A patent owner need not prove the inventor continuously exercised reasonable diligence throughout the critical period; it must show there was reasonably continuous diligence.

(emphasis original)

In this case the inventor of a surgical tool tried to prove he invented the tool before the publication of a certain Japanese patent application. The Japanese patent application predated his own patent filing by about three months. The inventor testified that he was “reasonably diligent” in working on his invention and patent during that time period, but the PTO found his explanations lacking for some gaps of time during those three months.

The majority said the PTO was too strict by unduly focusing on the gaps:

[T]he point of the diligence analysis is not to scour the patent owner’s corroborating evidence in search of intervals of time where the patent owner has failed to substantiate some sort of activity. It is to assure that, in light of the evidence as a whole, “the invention was not abandoned or unreasonably delayed.”

Basically the PTO couldn’t see the forest for the trees.

Judge Schall, writing in dissent, disagreed and argued (1) those gaps still needed to be explained; and (2) the PTO wasn’t clearly wrong, which is what the Federal Circuit needs to determine.

In any case, this kind of esoteric dispute is one of the primary reasons patent law is so unpredictable and expensive. This isn’t even an opposed proceeding. Imagine the litigation.

Fed. Cir. Permits Trademark Registration with “De Minimis” Sales: Christian Faith Fellowship v. Adidas

A unanimous Federal Circuit panel concluded that the sale of just two hats across state  lines will trigger the “use in commerce” provision for purposes of trademark registration.

A prerequisite for Federal trademark registration under the Lanham Act is “use in commerce.” But is there some minimum threshold, like “substantial use”?

Nope. The decision reviews Commerce Clause jurisprudence (including the infamous Wickard v. Filburn teaching case about a farmer growing wheat for personal use) and finds that even small sales are “part of an economic ‘class of activities’ that have a substantial effect on interstate commerce.” That’s all that’s required.

Meeting the “use in commerce” test for Federal trademark registration isn’t that difficult.

Federal Circuit narrowly reverses another 101 invalidation (Amdocs v. Openet Telecom)

What exactly is the test for 101 eligibility? The Federal Circuit is still trying to figure that out.

In a 61 page opinion, a Fed. Cir. panel reversed invalidation of four patents on 101 grounds. These patents described a system that allows network providers to more easily bill for use of their networks. The system works by capturing network load information in a distributed manner, and this obviates the need for all network load information to flow through a specific point.

The decision was 2-1, and the central dispute was over the test for patent eligibility. Is there a single, articulated test for eligibility as the dissent urged? Or should these cases be taken on case-by-case basis and compared to all prior decisions to determine which they most closely resemble? The latter view prevailed.

Here the claims were eligible because the generic components operated in an unconventional manner, even though they were generic:

[The claims purposefully arrange] . . . the components in a distributed architecture to achieve a technological solution to a technological problem specific to computer networks.
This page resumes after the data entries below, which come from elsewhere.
These calculated values have been blurred a little, so none is exact.

For the interface of LaAlxSc1−xO3 (x = 0.25) with AgTaO3, strained to AgTaO3 (001), the valence band offset (first layer relative to the second layer) at the approximate dielectric-dependent hybrid + SOC level of theory is about -0.41 eV.
The approximate DFT-HSE06 complex binding energy ((V_{Ge}–V_{Si})^{2-} formed from V_{Ge}^{1-} + V_{Si}^{1-}, isolated defects minus complex) for a vacancy of Ge next to a vacancy of Si in zinc-blende SiGe (F-43m, an ordered alloy) (remark: v_Ge–v_Si can rearrange into a lower defect; v_Ge(-1) can rearrange into a lower defect) is 1.17 eV.
The approximate DFT-HSE06 result for the metastable (1+/0) CTL below the CBM of an oxygen–tin defect pair (O_{i}–Sn_{In}) in bixbyite diindium trioxide (Ia-3, #206) is about 0.10 eV.
The complex binding energy (neutral defects, isolated defects minus complex) for Ga on Al's site next to Ti on Al's site in α-Al2O3 (R-3c), according to approximate DFT-HSE06, is 0.02 eV.
Approximate r2SCAN with HSE06 band edges predicts the hole injection barrier for the MoB/AlSb(110) metal-semiconductor junction (remark: this method failed its lab check) to be about -0.10 eV.
Surrogate-model predictions

We ran ML-predicted HSE06 on the Mo_C-Mo_C pair in 3C-SiC and found that its equilibrium binding energy at mid-gap is -0.4 eV.

We ran surrogate HSE06 on the Se-on-O substitution and one La atom in place of a host Hf atom side by side in monoclinic HfO2 (P21/c) and found that its binding energy (positive if they attract) (Fermi level at the conduction band's bottom) is 0.35 eV.

We ran estimated HSE06 on Be on Al's site next to Be on Al's site in α-Al2O3 (remark: shallow levels aren't counted) and found that its -1/-2 thermodynamic level below the CBM is 6.06 eV.

When a nearest-neighbor pair of Zr in place of one Al atom and a P_Al substitution in wurtzite AlN is calculated with ML-predicted HSE06, the binding energy of the complex formed via P_Al(0) + Zr_Al(+1) → P_Al–Zr_Al(+1) is 0.91 eV.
These calculated values have been blurred a little, so none is exact.

The value we adopt for the approximate HSE06 dopant energy at the interface relative to that in bulk InP of Be in place of Ga or In at the interface of In0.5Ga0.5As on InP(001) (1.43×10¹⁴ per cm²) is -0.34 eV.
We consider Se in place of Ge or Si at the interface of Si0.5Ge0.5 on Si(110) (1.19×10¹⁴ per cm²) (remark: the alloy is an ordered stand-in), for which the approximate HSE06 impurity energy at the interface relative to the Si interior is about -0.09 eV.
Going by approximate r²SCAN, the dopant energy at the interface relative to that in bulk Si0.75Ge0.25 for Cu as an interstitial at the interface of Si0.75Ge0.25 on Si(110) (1.19×10¹⁴ per cm²) (remark: the alloy is an ordered stand-in) should be -0.02 eV.
The table lists the approximate r²SCAN dopant energy at the interface relative to that in bulk AlAs for Zn incorporated on Al or Ga sites at the AlAs/GaAs(001) heterojunction interface (1.56×10¹⁴ per cm²) as -0.15 eV.
[approximate r²SCAN] The dopant energy at the interface relative to that in bulk In0.5Al0.5P for Sb_P at the In0.5Al0.5P/In0.5Ga0.5P(001) interface (1.55×10¹⁴ per cm²) is -0.2 eV.
Estimated dopant energy at the interface relative to that in bulk InP for Fe incorporated on Al or In sites at the In0.5Al0.5As/InP(001) heterojunction interface (1.43×10¹⁴ per cm²) (approximate HSE06): 0.0 eV.
In approximate HSE06, the dopant energy at the interface relative to that in bulk InP associated with B in place of Ga or In at the interface of In0.5Ga0.5As on InP(001) (1.43×10¹⁴ per cm²) is about -0.14 eV.
Q: What is the approximate r²SCAN impurity energy at the interface relative to the Ge interior for Li as an interstitial at the interface of GaAs on Ge(001) (0.78×10¹⁴ per cm²)? A: about -0.1 eV.
The entry for Tl in place of Ge or Si at the interface of Si0.75Ge0.25 on Si(001) (1.69×10¹⁴ per cm²) (remark: the alloy is an ordered stand-in) records the approximate r²SCAN dopant energy at the interface relative to that in bulk Si0.75Ge0.25 as 0.03 eV.
The dopant energy at the interface relative to that in bulk GaAs for Zn in place of Al or Ga at the interface of Al0.5Ga0.5As on GaAs(001) (1.56×10¹⁴ per cm²), according to approximate r²SCAN, is 0.05 eV.
Note that the approximate HSE06 dopant energy at the interface relative to that in bulk Si0.5Ge0.5 for In in place of Ge or Si at the interface of Si0.5Ge0.5 on Si(110) (1.19×10¹⁴ per cm²) (remark: the alloy is an ordered stand-in) is -0.01 eV.
This section concerns Sc incorporated on Al or Ga sites at the Al0.25Ga0.75As/GaAs(001) heterojunction interface (0.78×10¹⁴ per cm²), whose dopant energy at the interface relative to that in bulk Al0.25Ga0.75As in approximate r²SCAN is -0.02 eV.
For B incorporated on Ge or Si sites at the boundary between the Si0.5Ge0.5 layer and the underlying Si(110) (0.6×10¹⁴ per cm²) (remark: the alloy is an ordered stand-in), the impurity energy at the interface relative to the Si interior expected from approximate r²SCAN is about -0.2 eV.
Our approximate r²SCAN estimate of the dopant energy at the interface relative to that in bulk Si0.5Ge0.5 for Bi in place of Ge or Si at the interface of Si0.5Ge0.5 on Si(001) (0.84×10¹⁴ per cm²) (remark: the alloy is an ordered stand-in) is about -0.02 eV.
Modelling the Ge/Si(110) heterostructure with an interfacial Ge or Si atom replaced by Bi (1.59×10¹⁴ per cm²) with approximate HSE06, one finds that the impurity energy at the interface relative to the Si interior is about 0.0 eV.
In the approximate r²SCAN description of N_P at the In0.5Al0.5P/In0.5Ga0.5P(001) interface (1.55×10¹⁴ per cm²), the dopant energy at the interface relative to that in bulk In0.5Al0.5P is about 0.0 eV.
Checked the approximate r²SCAN dopant energy at the interface relative to that in bulk Si0.5Ge0.5 for S_Ge or S_Si at the Si0.5Ge0.5/Ge(001) heterointerface (1.55×10¹⁴ per cm²) (remark: the alloy is an ordered stand-in) and got about 0.1 eV.
Surrogate-model predictions

estimated hybrid DFT (HSE06) gives a beryllium–yttrium defect pair (BeAl–YAl) in α-Al2O3 (space group R-3c) (remark: shallow levels aren't counted) a trap level E_t − E_v (0/−) of 1.42 eV.
surrogate hybrid DFT (HSE06) predicts that a silver–copper defect pair (AgHf–CuHf) in polar orthorhombic HfO2 (space group Pca21) has an E_bind for (Ag_Hf-Cu_Hf)^{-} formed from Ag_Hf^{-} + Cu_Hf^{0} (> 0 is attractive) of 1.11 eV.
ML-hybrid DFT (HSE06) gives an iron–silicon defect pair (FeBe–SiBe) in wurtzite BeO an E_bind for (Fe_Be-Si_Be)^{0} formed from Fe_Be^{0} + Si_Be^{0} (> 0 is attractive) of 0.94 eV.
estimated hybrid DFT (HSE06) gives Hf migration by the interstitial mechanism in ZnS (space group F-43m) (zinc-blende, charge +2) a migration barrier of 1.26 eV.
ML-hybrid DFT (HSE06) predicts that a nitrogen–sodium defect pair (N_i–Na_i) in c-Si has an E_bind for E_F at the VBM (> 0 is attractive) of 0.16 eV.
ML-DFT (r2SCAN) predicts that interstitial nitrogen diffusion in α-quartz GeO2 (net charge 0) has a migration barrier of 1.35 eV.
estimated hybrid DFT (HSE06) predicts that Cl on O's site next to Sn on Si's site in ZrSiO4 (space group I41/amd) has an E_bind for E_F at midgap (> 0 is attractive) of 0.3 eV.
ML-estimated hybrid DFT (HSE06) gives Na on Si's site next to Ti on Hf's site in HfSiO4 (space group I41/amd) an E_bind for (Na_Si-Ti_Hf)^{4-} formed from Na_Si^{3-} + Ti_Hf^{-} (> 0 is attractive) of -0.62 eV.
ML-estimated hybrid DFT (HSE06) gives a hafnium–vacancy defect pair (HfSn–VO) in cassiterite (SnO2) an E_bind for E_F at the CBM (> 0 is attractive) of -0.3 eV.
ML-estimated hybrid DFT (HSE06) gives Hf on Zr's site next to interstitial Cl in monoclinic ZrO2 (space group P21/c) an E_bind for (Hf_Zr-Cl_i)^{+} formed from Hf_Zr^{0} + Cl_i^{+} (> 0 is attractive) of 0.04 eV.
estimated hybrid DFT (HSE06) predicts that a copper–sodium defect pair (Cu_i–Na_i) in α-quartz SiO2 (space group P3221) has an E_bind for (Cu_i-Na_i)^{0} formed from Cu_i^{-} + Na_i^{+} (> 0 is attractive) of 1.8 eV.
ML-estimated hybrid DFT (HSE06) gives a sulfur–zirconium defect pair (SN–ZrB) in zinc blende BN (remark: shallow levels aren't counted) a trap level E_t − E_v (2+/+) of 3.34 eV.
Rough figures, taken from calculations and perturbed at random.

Approximate r²SCAN+rVV10 with HSE06 band edges conduction-band edge of BiOBr above that of MoTe$_{2}$ for BiOBr on MoTe2: about -1.17 eV.
System: indium occupying Ge or Si lattice sites at the interface of Si$_{0.5}$Ge$_{0.5}$ on (111)-oriented silicon (2D concentration of 1.95×10¹⁴ atoms per cm²) (remark: the alloy is an ordered stand-in); functional: approximate r²SCAN; substitutional impurity energy on the silicon site in the bulk region of Si$_{0.5}$Ge$_{0.5}$, referenced to the principal interface site: -0.03 eV.
The (+1/+2) defect level below the bottom of the conduction band for boron-site magnesium paired with a vacancy on the nitrogen sublattice (Mg$_{\mathrm{B}}$–V$_{\mathrm{N}}$) in c-BN, according to approximate HSE06, is about 5.1 eV.
Within approximate HSE06, the metastable (+1/+2) defect level below the bottom of the conduction band for a vacancy of In next to a vacancy of O in InGaZnO4 (P2/m, an ordered alloy) (remark: the host may rearrange around v_In–v_O(+2); a lower state of v_In–v_O(+2) may be missing) comes to about 2.0 eV.

Surrogate-model predictions

When interstitial K next to interstitial Ni in monoclinic ZrO2 is calculated with ML-HSE06, the binding energy of the complex formed via K_i(+1) + Ni_i(0) → K_i–Ni_i(+1) is 0.2 eV. When the Bi_Si-Mn_Si complex in 4H-SiC is calculated with ML-predicted HSE06, the association energy for Bi_Si(-1) + Mn_Si(-1) → Bi_Si–Mn_Si(-2) is -0.1 eV. When P on Hf's site next to interstitial Na in monoclinic HfO2 is calculated with surrogate HSE06 (remark: shallow levels aren't counted), the ε(+2/0) − E_V is 3.82 eV. When Pt on interstitial sites with charge +2 in WSe2 (P63/mmc) (bulk 2H) is calculated with estimated HSE06, the migration barrier is 1.24 eV. We ran surrogate HSE06 on a nearest-neighbor pair of a Fe_i interstitial and an extra, interstitial Be atom in silicon and found that its fixed-charge binding energy for Be_i(0) + Fe_i(+1) → Be_i–Fe_i(+1) is 0.75 eV. We ran surrogate HSE06 on a complex of Ca in place of one Al atom and Si on the Al site in theta-Al2O3 (C2/m) and found that its binding energy of the complex formed via Ca_Al(-1) + Si_Al(+1) → Ca_Al–Si_Al(0) is 0.68 eV. We ran ML-predicted HSE06 on the S_O-V_O pair in wurtzite BeO and found that its energy gain upon S_O(0) + v_O(-2) → S_O–v_O(-2) is 1.22 eV. When interstitial lithium paired with an extra, interstitial oxygen atom in beta-Si3N4 is calculated with ML-predicted HSE06, the binding energy of the neutral pair is 4.04 eV.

Estimates for ideal, clean interfaces

crystal & method & remark & separation work [J/m²] \\
\hline
rhombohedral Ga$_3$PO$_7$(11$\bar{2}$0) covered by cubic TmIn$_3$(100) & ML-predicted r2SCAN+rVV10 & this method failed a lab check: work of separation & 2.75 \\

Estimated by a model fitted to DFT

According to ML-predicted r2SCAN+rVV10, Pnma SrRuO3(100) on P42/mnm MgF2(101) (remark: this method failed a lab check: work of separation) has a separation work of 0.73 J/m^2.
At the ML-predicted r2SCAN+rVV10 level, a film of hexagonal Zr (0001) on orthorhombic LiC (011) (remark: this method failed a lab check: work of separation) shows a separation work of 1.85 J/m^2.
According to ML-predicted r2SCAN+rVV10, a film of bcc Mo (110) on tetragonal TlInSe₂ (100) (remark: this method failed a lab check: work of separation) has a separation work of 2.06 J/m^2.
According to ML-predicted r2SCAN+rVV10, Pm-3m Ti3InN(110) on P-4m2 InGaP2(001) [zincblende (100)] (remark: this method failed a lab check: work of separation) has a separation work of 4.02 J/m^2.
At the ML-predicted r2SCAN+rVV10 level, Pmmn Ag3Sn(100) on P-6m2 WC(10-10) shows a separation work of 2.03 J/m^2.
According to ML-predicted r2SCAN+rVV10, a film of cubic ScPt (110) on tetragonal SnO₂ (110) (remark: this method failed a lab check: work of separation) has a separation work of 2.36 J/m^2.
At the ML-predicted r2SCAN+rVV10 level, a film of cubic TaC (100) on hexagonal MnBi (10-10) shows a separation work of 0.75 J/m^2.
According to ML-predicted r2SCAN+rVV10, a film of tetragonal MnPd (110) on cubic AlAs (110) (remark: this method failed a lab check: work of separation) has a separation work of 1.92 J/m^2.
According to ML-predicted r2SCAN+rVV10, a film of cubic CaS (100) on trigonal Pr₂O₂S (01-11) has a separation work of 0.83 J/m^2.
According to ML-predicted r2SCAN+rVV10, a film of Au (111) on HfSi₂ (111) (remark: this method has passed no lab check, and failed one on pairs that react) has an ideal work of separation (W_sep) of 2.29 J/m^2.
According to ML-predicted r2SCAN+rVV10, a film of cubic NaCl (100) on orthorhombic In₄Se₃ (010) has a separation work of 0.17 J/m^2.
At the ML-predicted r2SCAN+rVV10 level, a film of orthorhombic RuB₂ (001) on trigonal Ti₂O (01-11) shows a separation work of 4.22 J/m^2.
According to ML-predicted r2SCAN+rVV10, a film of monoclinic PbTi₃O₇ (001) on rhombohedral Ba₂PCl (10-14) has a separation work of 1.03 J/m^2.
According to ML-predicted r2SCAN+rVV10, a film of tetragonal TaO₂ (100) on rutile IrO₂ (100) has a separation work of 2.79 J/m^2.
At the ML-predicted r2SCAN+rVV10 level, a film of Re (0001) on ZrSiO₄ (100) (remark: this method failed a lab check: a work of adhesion's change between two substrates) shows an ideal work of separation (W_sep) of 1.03 J/m^2.
At the ML-predicted r2SCAN+rVV10 level, a film of cubic ZrRu (110) on cubic YIr₂ (110) shows a separation work of 4.16 J/m^2.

Machine-learning estimates, not calculations

trigonal CaMg2Sb2(0001)/tetragonal lead titanate (100) by ML-r2SCAN+rVV10 -> work of separation 1.3 J/m²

Surrogate-model predictions

Task: estimate the estimated r²SCAN+rVV10 result for MgMoN2(0001) on hexagonal BN(0001).
Answer: work of separation per unit area 0.6 J m-2

Q: What does estimated r²SCAN+rVV10 give for P6/mmm YGa2(11-20) on P-3m1 Sb2Te(0001)?
A: The work of separation per unit area is 1.11 J m-2.

Task: estimate the estimated r²SCAN+rVV10 result for cubic ZnS(110) on triclinic HfZrO4(001) [baddeleyite (001)].
Answer: work of separation per unit area 0.7 J m-2

Task: estimate the estimated r²SCAN+rVV10 result for Sb2Te(0001) on Ti3O(0001).
Answer: work of separation per unit area 2.3 J m-2

Task: estimate the estimated r²SCAN+rVV10 result for Fm-3m Ni(110) on Fm-3m Rh(100).
Answer: work of separation per unit area 4.29 J m-2

Task: estimate the estimated r²SCAN+rVV10 result for NbSe3(001) on Pt(100).
Answer: work of separation per unit area 2.08 J m-2

Q: What does estimated r²SCAN+rVV10 give for Cu3Al(100) on V(110)?
A: The work of separation per unit area is 4.01 J m-2.

Task: estimate the estimated r²SCAN+rVV10 result for Ti8C5(0001) on Au(111).
Answer: work of separation per unit area 4.17 J m-2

Interestingly, the dissent focuses on the claims’ functional language and concludes that they therefore recite only abstract ideas:

Rather than reciting structure, claim 1 defines the program product using only functional limitations. Looking at those limitations, I find no specific process for accomplishing the abstract goal of combining data from two sources.

Functional claiming is rampant and insufficiently policed, but the remedy is application of means-plus-function limitations, not patent ineligibility.

These claims are probably eligible, and I particularly like the “technological solution to a technological problem” language that is being used more often. In any case, the fall out from Alice continues.